Quick sort can be done in place, radix sort becomes less efficient.

edited Nov 10 '10 at 18:11

answered Nov 10 '10 at 16:56

Alexandre C.

52,206
8
116
189

"Quick sort can be done in place" - so can binary radix sort, although that increases the likelihood that k is greater than log N. – Steve Jessop Nov 10 '10 at 17:00
2

Your first point is not quite correct - Radix sort can easily be applied to fixed length strings. And the comparison predicate is required no matter which sort algorithm you use. – Mark Ransom Nov 10 '10 at 17:10
2

"Radix sort only applies to integers": Why? I always thought if you sort by the exponent bits and the mantissa bits in the right order, you can use it to sort floating points number, too. And in theory, you *could* use it on strings, only k will almost always be greater than log N then. – Niki Nov 10 '10 at 17:12
@Steve, @Mark, @nikie: taken your comments into account. Thanks. – Alexandre C. Nov 10 '10 at 18:11
Quicksort cannot technically be done in-place -- O(log n) extra space is required to record the position of each pivot. (Usually masked because it's stored in a local variable and recursion is used.) – j_random_hacker Nov 10 '10 at 19:47
2

@j_random_hacker: *Technically* storing an index into an array of length N takes log(N) bits, so I don't think any sorting algorithm can be implemented without extra space ;-) – Niki Nov 10 '10 at 20:37
@nikie: If you count bits instead of log(n)-bit words then yes, log(n) bits will be needed to hold an array index, but the original input is now of size n*log(n) instead of n, and quicksort now requires O(log(n)^2) extra bits of space -- while e.g. heapsort requires only O(log n) extra bits. (But you would normally assume a "word RAM" model in which a machine word can hold n in O(1) space, and divide all quantities through by log(n).) – j_random_hacker Nov 11 '10 at 05:12
2

@j_random_hacker: this is where practicality runs up against theory and both lose. If you're assuming a fixed upper limit on the size of the input array (so that an index can be held in O(1) space), then you break the theoretical model of a limit at infinity, so it's just a question of what you salvage. If you're saying that log(n) is "really" constant, you could just as well say that log^2(n) is "really" constant. In practice, I've written a quicksort (for production) that used, instead of the call stack, a fixed-size array on the stack to store the "todo list". 240 bytes or whatever. – Steve Jessop Nov 11 '10 at 12:17
@Steve Jessop: I hear you. I went on a wild goose chase looking for a definitive answer to this, but the only (murky, unsatisfying) picture that emerged is that when making Big-O time/space statements people usually assume a word RAM model and that a word is at least log(n) bits. Meaning that yes, the machine capacity is implicitly assumed to scale with the input size, which is absurd, though possibly less absurd than other ways to formulate the problem. In any case there's still a log(n) factor difference in the extra space needed by quicksort and heapsort for large-enough n. – j_random_hacker Nov 11 '10 at 22:06

Niki · Answer 4 · 2015-04-09T07:24:49.860

11

Unless you have a huge list or extremely small keys, log(N) is usually smaller than k, it is rarely much higher. So choosing a general-purpose sorting algorithm with O(N log N) average case performance isn't neccesarily worse than using radix sort.

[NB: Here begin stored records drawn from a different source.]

Calculated properties

| Crystal | Symmetry | Functional | Calculated largest eigenvalue gap in the neighborhood of the Fermi level [eV] | Calculated energy separation between the highest filled and lowest empty states [eV] |
|---|---|---|---|---|
| CdCu$_{2}$SiS$_{3}$Te | Cm, monoclinic | DFT-HSE06 | 1.725 | 1.725 |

{"compound": "CaGa2GeO6", "space_group": "#148", "method": "HSE", "electron effective mass [electron masses]": 0.36}
{"compound": "In2PbMgCl6", "space_group": "R-3", "method": "GGA-PBEsol", "electron effective mass [electron masses]": 0.65}
{"compound": "P2S3", "space_group": "#14", "system": "constrained to the As2S3 lattice", "method": "rev-vdW-DF2", "electron effective mass [electron masses]": 1.03}
{"compound": "TiNBr", "space_group": "#166", "system": "(0001) plane strained biaxially by +0.75%", "method": "r2SCAN+rVV10", "electron effective mass [electron masses]": 1.30}
{"compound": "TiSiC2", "space_group": "#186", "method": "GGA-PBEsol", "electron effective mass [electron masses]": 0.36}
{"compound": "MgIn2HfN4", "space_group": "P2/m", "method": "GGA-PBEsol", "electron effective mass [electron masses]": 0.26}
{"compound": "Sn5Ge3O8", "space_group": "I4mm", "method": "mBJ", "electron effective mass [electron masses]": 0.32}
{"compound": "C2H9N4O4P", "space_group": "#9", "method": "optB88-vdW", "remark": "doubtful", "electron effective mass [electron masses]": 3.98}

DFT results

* Al8N2P4SbAs (Fmm2), +1.5% uniaxial strain along [001]: PBEsol mean atomic volume 18.5 Å3/atom
* In6IrO12 (R-3), uniaxial strain ε = -0.5% along [0001]: N12 mean atomic volume 12.1 Å3/atom
* Ge4SSe2Te (P2/m), at 1.5 GPa: GAM mean atomic volume 24.6 Å3/atom
* Ni6Sc4SiGe (P-3m1), uniaxial strain ε = -1.6% along [11-20]: r²SCAN mean atomic volume 13.8 Å3/atom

DFT results

## Li2SnSe3 in Imm2, #44
SevenNet-0 (machine-learned potential) results
remark: without LO-TO splitting
highest zone-center phonon: 295 cm-1

## ZnYSn2 in I4/mmm, #139
hybrid DFT (HSE06) results
remark: without LO-TO splitting
highest zone-center phonon: 179 cm-1

## Ti4CuZn in P4/mmm
MACE-MPA-0 (machine-learned potential) results
remark: without LO-TO splitting
highest zone-center phonon: 260 cm-1

## BaMgAl3 in I-4m2, #119, +2% uniaxial strain along [100], other dimensions held
hybrid DFT (HSE06) results
remark: without LO-TO splitting
highest zone-center phonon: 311 cm-1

Computed values

We ran N12 on the (10-10) Cu1 Pt3 surface [R-3m] (film 6.3 angstroms in thickness) and found that its calculated band-gap energy is 0.00 eV.
We ran PET-OMAD-S (machine-learned potential) on Ag4 La1 Si2 [P2/m] and found that its average volume per atom is 18.4 A^3/atom.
| formula | symmetry | theory | remark | formation energy [eV/atom] |
|---|---|---|---|---|
| Al4GeHfO14Si2 | Cm | MACE-MPA-0 (machine-learned potential) | - | -2.94 |
| GeO8Si2Sn | Pm | PBE | doubtful: it includes the strain energy of another functional's geometry | -1.97 |
| Mn2Ni4HgGe | R-3m | LDA | - | -0.03 |
| Hf3S6Se2Zr | Cm | PBE+D3(BJ) | - | -1.59 |
| SnWSe4 | P2/m | LDA | - | -0.28 |
| MgO4Zn3 | Pm | LAK | doubtful: it includes the strain energy of another functional's geometry | -2.09 |
| ScBN2 | Amm2 | MACE-MPA-0 (machine-learned potential) | doubtful: it includes the strain energy of another functional's geometry | -0.85 |
| Cl3Li2P3Ta2 | Amm2 | PBE | - | -0.59 |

Correction: As @Mehrdad pointed out in the comments, the argument above isn't sound: Either the key size is constant, then radix sort is O(N), or the key size is k, then quicksort is O(k N log N). So in theory, radix sort really has better asymptotic runtime.

In practice, the runtimes will be dominated by terms like:

radix sort: c1 k N
quicksort: c2 k N log(N)

where c1 >> c2, because "extracting" bits out of a longer key is usually an expensive operation involving bit shifts and logical operations (or at least unaligned memory access), while modern CPUs can compare keys with 64, 128 or even 256 bits in one operation. So for many common cases, unless N is gigantic, c1 will be larger than c2 log(N)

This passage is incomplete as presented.